Yo Yo Honey Singh – Famous Review: Incredible Highs And Crushing Lows Of Superstardom In A Sobering Watch

Taaza Time
8 Min Read



Chasing dreams and riding the crest of a massive, unprecedented wave of popularity and yet hounded by crippling nightmares and unsettling media trials, rapper and music producer Yo Yo Honey Singh makes for an instantly fascinating documentary subject.

The intrinsic potential of his eventful story is substantially tapped in this 80-minute Netflix film produced by Sikhya Entertainment. The Mozez Singh-directed musical documentary pieces together the Yo Yo Honey Singh saga with all the fevered pace, spice and ebbs and tides of a big-screen crowd-pleaser.

It is riveting all the way, with twists and turns in the singer’s fortunes coming in thick and fast. It gallops at a fair clip as it brings out into the open the controversies, mental health struggles and public skirmishes that beset the embattled recording artiste in the midst of a dizzying journey of unparalleled success.

The songs, conversations and on-camera confessionals that constitute Yo Yo Honey Singh: Famous are peppered with profanities and expletives reflecting the mercurial personality that the rapper chose to project to his diehard fanbase.

The portrait of a performer whose ascent on the charts bordered on the phenomenal is, however, carries marks of black spots that remind the world that success and its trappings often extract a heavy price.

Since he started out as an underground music producer as a callow youth dreaming of escape from dreary anonymity and enforced middle-class frugality, the popular singer saw incredible highs and crushing lows over the next two decades. Even as a string of reverses buffeted him on the personal and professional fronts, he kept going.

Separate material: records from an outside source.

{"formula": "C6HBr2N3O6", "sg": "C2", "case": "at 1.5 GPa", "xc": "rVV10", "theoretical smallest direct gap [eV]": 2.175}
{"formula": "Mg2Sn5S5Se2", "sg": "R3m", "case": "-2.4% biaxial strain in the (10-10) plane, other dimensions held", "xc": "DFT-LDA", "density of states within about 0.4 eV of the Fermi level [states/eV per atom]": 0.070}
Simulation summary

We ran DFT (r2SCAN) on orthorhombic AgMgGaTe3 (C222_1) and found that its formation energy is -0.57 eV/atom.

When rhombohedral Ca2Pd3 (R-3m) is calculated with r2SCAN+rVV10, the rigidity modulus is 25 GPa and the elastic modulus (E) is 67 GPa.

Calculated properties

## MoWS₃Se (Pm)
r2SCAN+D3(BJ) results
density: 6.784 g/cm³
mean distance to the nearest neighbour: 2.421 Å
lattice constant a: 5.545 Å
lattice constant b: 3.202 Å
lattice constant c: 6.537 Å
β of the conventional cell: 106.3 °

## zinc-blende CdTe
GW (G0W0 from LDA) results
calculated smallest direct gap: 1.146 eV
expt.: band gap = 1.44 eV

Computed values

Nb2W3S2Se8 (P3m1) was studied in HSE06 (remark: doubtful: it includes the strain energy of another functional's geometry), where its ΔHf equals -0.57 eV atom⁻¹.
tetragonal F1 Nd1 Te1 (P4/nmm) was studied in SevenNet-l3i5 (machine-learned potential), where its ΔHf equals -2.63 eV atom⁻¹.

DFT results

r²SCAN run on Ba1 Pt1 Zn2 (space group R-3m) finished: resistivity times mean free path along worst axis = 44.3 ×10⁻¹⁶ Ω m²
r²SCAN+U run on FeVO4 (space group I-4) finished: mean spins with what they induce (Fe) = 5 μB
r²SCAN run on C1 P1 Ru2 Sm1 (space group Cmcm) finished: resistivity times mean free path along worst axis = 43.5 ×10⁻¹⁶ Ω m²
r²SCAN run on CaAg (space group Cmcm) finished: absorption of a small sphere in water (400 to 700 nm) = 42 μm²/μm³, absorption of a small sphere in water (700 to 1350 nm) = 5.8 μm²/μm³
r²SCAN+rVV10 run on Sr4PdBi2Sb2 (space group C2/m) finished: absorption of a small sphere in water (400 to 700 nm) = 15 μm²/μm³, absorption of a small sphere in water (700 to 1350 nm) = 2.2 μm²/μm³
r²SCAN run on Ag5 Al1 (space group P2/m) finished: energy of formation = -0.02 eV per atom
r²SCAN run on Pd5 Si1 Sn1 (space group P4/mmm) finished: energy of formation = -0.61 eV per atom
HSE run on C20H36N2O4 (space group P-1) finished: computed least direct gap = 4.79 eV, computed band gap with spin-orbit coupling = 4.79 eV
r²SCAN+rVV10 run on C8H8N2O2S4Zn (space group P-1) finished: field gradient Vzz (Zn) = -6.50 ×10²¹ V/m², field gradient's asymmetry (Zn) = 0.23, quadrupole coupling size (Zn) = 19.2 MHz, highest NQR line (Zn) = 5.69 MHz
r²SCAN run on Fe1 La1 Sc3 (space group Pm-3m) finished: volume = 24.7 Å³ per atom
r²SCAN run on Mn1 N3 Np2 (space group Immm) finished: site moments (Mn) = -2.49 μB, site moments (Np) = 2.86 μB
r²SCAN run on Cu4 Ge4 Sc1 Y2 (space group Immm) finished: absorption of a small sphere in water (400 to 700 nm) = 12 μm²/μm³, absorption of a small sphere in water (700 to 1350 nm) = 5.0 μm²/μm³
r²SCAN run on Y6As3PSe2 (space group C2/m) finished: elastic constant (C11) = 188 GPa, elastic constant (C12) = 29.0 GPa, elastic constant (C13) = 32.9 GPa, elastic constant (C22) = 157 GPa, elastic constant (C23) = 67.3 GPa, elastic constant (C33) = 150 GPa
r²SCAN run on Ac2 Ir1 Mg1 O6 (space group P2_1/c) finished: field gradient Vzz (Mg) = 0.47 ×10²¹ V/m², field gradient's asymmetry (Mg) = 0.74, quadrupole coupling size (Mg) = 2.28 MHz, highest NQR line (Mg) = 0.629 MHz, field gradient Vzz (Ac) = -13.6 ×10²¹ V/m², field gradient's asymmetry (Ac) = 0.44
r²SCAN run on Li3Ca2PaS6 (space group C2/m) finished: elastic constant (C11) = 94.3 GPa, elastic constant (C12) = 27.9 GPa, elastic constant (C13) = 20.2 GPa, elastic constant (C22) = 82.6 GPa, elastic constant (C23) = 16.1 GPa, elastic constant (C33) = 66.4 GPa
r²SCAN run on Ga16 Ir3 Y4 (space group P4/mmm) finished: electrons per atom (filled shells, Y 4d) = 2.3, band centre from the Fermi level (filled shells, Y 4d) = -2.85 eV, electrons per atom (filled shells, Ir 5d) = 8.0, band centre from the Fermi level (filled shells, Ir 5d) = -3.23 eV, electrons per atom (filled shells, Ga 4s) = 1.0, band centre from the Fermi level (filled shells, Ga 4s) = -6.73 eV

DFT results

Q: What does r2SCAN meta-GGA give for hexagonal LaAuIn [No. 189]?
A: The r.m.s. amplitude of thermal vibration of La along the c-axis at T = 298 K is 0.094 angstrom, the rms vibrational amplitude of lanthanum in a direction perpendicular to c at 298 K is 0.092 angstrom, the r.m.s. amplitude of thermal vibration of Au along the c-axis at T = 298 K is 0.099 angstrom, the rms vibrational amplitude of gold in a direction perpendicular to c at 298 K is 0.101 angstrom, the r.m.s. amplitude of thermal vibration of In along the c-axis at T = 298 K is 0.096 angstrom and the rms vibrational amplitude of indium in a direction perpendicular to c at 298 K is 0.095 angstrom.

Q: What does r2SCAN+rVV10 give for Y4MgSe7 [Cm]?
A: The Ps is 23.4 μC/cm2, the barrier height for polarisation switching, upper bound is 26.0 meV/atom, the polar well depth ΔE per atom (upper bound) is 10.0 meV/atom, the intrinsic coercive field Ec (upper bound) is 29.3 MV/cm and the excess energy of the non-polar reference phase over the polar crystal is 10.0 meV/atom.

DFT results

formula; space group; method; result
RhSTe; P21/c; r2SCAN; "quadrupole coupling size (S) 9.11 MHz; highest NQR line (S) 4.77 MHz"
CaMg4Ag5 intermetallic; P4/mmm; r2SCAN; "nearest neighbours (Mg–Ag) 2.84 Å; nearest neighbours (Ca–Ag) 3.18 Å"
Li2Ag2HgF6 (lithium silver mercury fluoride); C2/m; r2SCAN; volume 13 Å³ per atom
Na5LaMo4O16 (sodium lanthanum molybdenum oxide); I41/a; r2SCAN; "electrons per atom (filled shells, La 5d) 1.1; band centre from the valence band top (filled shells, La 5d) -2.59 eV; electrons per atom (filled shells, La 4f) 0.2; band centre from the valence band top (filled shells, La 4f) -1.55 eV; electrons per atom (filled shells, Mo 4d) 3.4; band centre from the valence band top (filled shells, Mo 4d) -3.40 eV"
AgBr4CeI; C2/m; r2SCAN+rVV10; "mean Bader basin volume (Ag) 22.3 Å³; mean Bader basin volume (Ce) 19.6 Å³; mean Bader basin volume (I) 47.1 Å³; mean Bader basin volume (Br) 38.4 Å³"
Tl3Y2USe6 (thallium yttrium uranium selenide); C2/m; r2SCAN+rVV10 shifted to the HSE06 gap; "refractive index at 589 nm (at 25° from b) 2.46; refractive index at 589 nm (at 25° from a) 2.49; refractive index at 589 nm (perpendicular to the ab plane) 2.95"
MgVO3 (magnesium vanadium oxide); Cmcm; r2SCAN+U; "elastic constant (C11) 233 GPa; elastic constant (C12) 79.4 GPa; elastic constant (C13) 35.9 GPa; elastic constant (C22) 193 GPa; elastic constant (C23) 85.8 GPa; elastic constant (C33) 248 GPa"
Fe3Ni3Ga2 intermetallic; Pmmm; r2SCAN; calculated band gap 0.0 eV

The makers of Yo Yo Honey Singh: Famous clearly had much narrative meat to work with. They do a fair job of crafting a rounded picture that captures the rough and the smooth of the man’s life with equal force.

With unbridled access to his family, friends and key collaborators, the documentary seeks to understand Honey Singh’s mind and musical mojo in the context of where he has come from and where he has reached in twenty years and a bit.

Yo Yo Honey Singh: Famous edited by Deepa Bhatia, captures the drama of the West Delhi lad’s topsy-turvy life with a keen awareness of the sensitivity of the issues that are at play.

It probes the repercussions of success and fame, and mass adulation and enormous wealth, of an ordinary boy whose life takes an extraordinary turn – not all of them, as the film shows, for the better. It excavates the man-child behind the Phenomenon, defiant in the face of the greatest of odds.

Stitching together interviews with a host of his contemporaries and collaborators, a couple of gender rights activists who wade into him, a friend with whom he grew up in Karampura, his mother Bhupinder Kaur and sister Sneha Singh and others (including Salman Khan), the film takes the audience into the heart of the singer’s frenetic and febrile world.

The constant whirl of activity in Honey Singh’s personal spaces and his creative domain rubs off on the film and makes it as high-energy as an underground hip-hop concert where people have the freedom to let themselves go without a care in the world. It is entertaining, informative and disorienting all at once.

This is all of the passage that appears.